During October 2019 the Southeast Hub hosted a workshop with local and regional subject matter experts to share knowledge and develop plans for addressing salinization issues in the region. The workshop was sponsored by the State Climate Office of North Carolina, and Director Kathie Dello gave the keynote address. Invited speakers gave short talks describing their research, what they know about current and future salinity issues, and management options for improving productivity and resilience of working lands. Group discussions followed each presentation to allow for questions and information sharing.
Information learned during and after the workshop was used to develop Identification, Mitigation, and Adaptation to Salinization on Working Lands in the U.S. Southeast, a soil salinization mitigation and adaptation manual for farm and forest management. The manual will allow land managers to identify the stage, cause, and likely progression of salinization on their land, mitigation options if possible, and if not, adaptation strategies that are available.

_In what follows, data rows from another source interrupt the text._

r2SCAN+rVV10 run on triclinic C14H30O22S2Zn [P-1] finished: mean Bader effective charge QB of Zn = 1.44 e, mean Bader effective charge QB of H = 0.53 e, mean Bader effective charge QB of C = 0.29 e, mean Bader effective charge QB of O = -1.29 e, mean Bader effective charge QB of S = 3.38 e
r2SCAN with spin–orbit coupling run on Zn2SnS4 [I-42m] finished: SO split-off energy = 0.064 eV, magnitude of the valence-band spin splitting = 0.00 meV, VB spin-splitting coefficient α = 0.07 eV Å, conduction band spin-splitting energy = 0.00 meV
r2SCAN run on CaAu2P4 [Fddd] finished: reflectivity (450 nm) = 38 %, reflectivity (550 nm) = 40 %, reflectivity (633 nm) = 38 %, reflectivity (650 nm) = 38 %
r2SCAN+rVV10 run on tetragonal Ba2Sr2P2O [I4/mmm] finished: ratio of bulk to shear moduli (K/G) = 1.61, longitudinal sound velocity vL = 4.62 km/s, shear wave velocity = 2.69 km/s, mean sound speed = 2.98 km/s, θD = 292 K, minimum phonon thermal conductivity = 0.60 W/m-K
r2SCAN+rVV10 run on monoclinic Na2YNpTe4 [P2/m] finished: electron effective mass mn* (density of states) = 0.99 m_e, effective density of states for electrons at T = 300 K = 2.5e+19 per cm³, splitting between the lowest CB and the next like-spin CB = 0.00 eV, mh* = 1.1 m_e, hole density-of-states effective mass = 1.2 m_e, valence-band effective DOS at 300 K = 3.4e+19 per cm³
r2SCAN with spin–orbit coupling run on calcite-type cadmium(II) carbonate finished: magnitude of the valence-band spin splitting = 0.00 meV, VB spin-splitting coefficient α = 0.00 eV Å, conduction band spin-splitting energy = 0.00 meV, coefficient α of the linear-in-k spin splitting in the conduction band = 0.00 eV Å
r2SCAN run on MnFePd4 [Cmmm] (remark: metallic, and in good metals electrons carry most of the heat) finished: ratio of bulk to shear moduli (K/G) = 2.74, longitudinal sound velocity vL = 4.85 km/s, shear wave velocity = 2.41 km/s, mean sound speed = 2.70 km/s, θD = 330 K, minimum phonon thermal conductivity = 0.90 W/m-K
r2SCAN+rVV10 run on monoclinic LaYI5 [P2_1/m] finished: average volume per atom = 38.1 Å3/atom
r2SCAN+rVV10 run on monoclinic K2CeUS4 [P2/m] finished: per-atom electron population of the occupied K(3p) states = 6.0, centre of gravity of the occupied K 3p states with respect to the Fermi energy = -15.12 eV, per-atom electron population of the occupied Ce(5d) states = 1.7, per-atom electron population of the occupied Ce(4f) states = 1.2, centre of gravity of the occupied Ce 4f states with respect to the Fermi energy = -0.73 eV, per-atom electron population of the occupied U(6d) states = 2.0
r2SCAN+rVV10 run on tetragonal Na2Ag2TiS4 [I-42m] finished: electron effective mass mn* (density of states) = 4.5 m_e, effective density of states for electrons at T = 300 K = 2.4e+20 per cm³, gap to the next-higher conduction band = 0.01 eV, mh* = 0.87 m_e, hole density-of-states effective mass = 2.5 m_e, valence-band effective DOS at 300 K = 1e+20 per cm³
r2SCAN run on orthorhombic Sc3CO2 [Immm] finished: density of states at the Fermi level = 0.22 per eV per atom
r2SCAN run on cubic GaTi4Se4S4 [F-43m] finished: average Bader volume of Ga = 14.7 Å³, average Bader volume of Ti = 9.7 Å³, average Bader volume of Se = 28.4 Å³, average Bader volume of S = 27.8 Å³
r2SCAN run on orthorhombic BaSrAuGe2Si [Fmmm] finished: DOS at EF with SOC = 0.15 per eV per atom
r2SCAN run on orthorhombic La2Ru2Cu [Immm] finished: bare Drude plasma energy = 3.75 eV, minimum Drude plasma frequency over polarization directions = 3.09 eV, lowest plasmon frequency = 11.17 eV, solar absorptivity of the opaque material = 43 %, visible light transmittance of a 10 nm film = 18 %, hyperbolic spectral bandwidth Δ(ħω) = 0.00 eV
r2SCAN shifted to the HSE06 gap run on monoclinic SrCaGeS4 [P2_1/m] finished: refractive index along the b axis at 589 nm = 2.25, refractive index at 589 nm in a direction 37° from the a axis = 2.28, refractive index at 589 nm at 20° to the c axis = 2.29
r2SCAN run on Zr2IrCu [Fm-3m] finished: ε2^inter(3 eV) = 7.9, ε2^inter(5 eV) = 15
r2SCAN run on hexagonal BaCo2Ga9 [P6/mmm] finished: modulus of elasticity in shear = 57.4 GPa, elastic modulus (E) = 141 GPa, transverse contraction ratio = 0.23, theoretical density = 6.98 g/cm3, bulk modulus of elasticity = 85.6 GPa, universal anisotropy factor AU = 0.05
r2SCAN run on YTiIr2Ga [I-4m2] finished: mean interband ε″ (800–2500 nm) = 32
r2SCAN+rVV10 run on Mn3Se2S4 [P3m1] finished: average Bader volume of Mn = 9.3 Å³, average Bader volume of Se = 25.5 Å³, average Bader volume of S = 23.4 Å³
r2SCAN run on MgTiPdAu [F-43m] finished: bulk modulus B0 = 134 GPa
r2SCAN run on SrMgZn [P4/nmm] finished: average volume per atom = 28.1 Å3/atom
r2SCAN run on orthorhombic CaPtAl [Pbcm] finished: average volume per atom = 20.8 Å3/atom; vs experiment: CaPtAl (Pnma): volume 19.82 Å³/atom (293 K, diffraction)
r2SCAN+U run on rhombohedral BiMg2MnO6 [R3] finished: hull distance = 110 meV/atom, theoretical density = 6.14 g/cm3, formation energy with SOC = -2.021 eV/atom
r2SCAN run on cubic HfRh2Cu [Fm-3m] finished: calculated SOC-corrected band gap = 0.00 eV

Workshop presentations can be viewed by selecting the links below:
Factors Impacting Changing Levels of Coastal Soil Salinity
- Coastal Salinization and Saltwater Intrusion Overview - Nancy Gibson, USDA Southeast Climate Hub
- Saltwater Intrusion in Agricultural Fields in Eastern North Carolina: Potential Drivers and Responses - Dr. Alex Manda, East Carolina University
- Coastal Zone and Subaqueous Soil Survey - Greg Taylor, USDA NRCS
Forestry Impacts and Adaptation
- Coastal Tidal Freshwater Forested Wetlands: Implications of Saltwater Intrusion on their Future - Dr. William Conner, Clemson University
- Modeling the Impacts of Sea Level Rise and Climate Change on Coastal Forests and Hydrology - Dr Wenhong Li, Duke University
- Detection and Forecasting Rapid Ecosystem Change on our Coastal Plain - Dr. Emily Bernhardt, Duke University
Agriculture Impacts and Adaptation
- Agricultural Adaptation to Saltwater Intrusion on the Delmarva Peninsula - Dr. Jarrod Miller, University of Delaware
- Saltwater Intrusion: An Expanding Problem in Coastal Agriculture - Dr. Diana Rashash, NC Cooperative Extension
- Developing Adaptive Management Strategies to Minimize the Impacts of Saltwater Inundation on Agricultural Lands - Chris Miller, USDA NRCS/NE & SE Climate Hubs Liaison
Adaptation through Water Control Structures
- Adaptive Management Strategies to Address Saltwater Intrusion at Alligator River NWR - Eric Soderholm, Nature Conservancy
- Slowing Salinization: The Effectiveness of Flood Adaptation - Dr. Molly Mitchell, Virginia Institute of Marine Science
Adaptation options include growing alternative crops, developing salt tolerant crops, planting salt tolerant plant buffers, or applying for a wetland easement. Remediation options have shown varied success and are dependent on site-specific characteristics. For example, applying gypsum and leaching with non-saline freshwater may be able to restore the soil in well-drained areas with sufficient freshwater availability. Salt-tolerant crops, such as seashore mallow (right), have shown promise as non-traditional crops for biofuels and biodegradable absorbents.
There is a lack of knowledge on the economic costs and benefits associated with adaptation options. Depending on the region these economic factors can vary, which makes the decision to use new management practices site-specific. Solutions to salt water issues are promising in theory but must be profitable in practice to be useful to farmers and land managers. It will take time to understand how these solutions perform in practice and to identify the regional markets for alternative crops.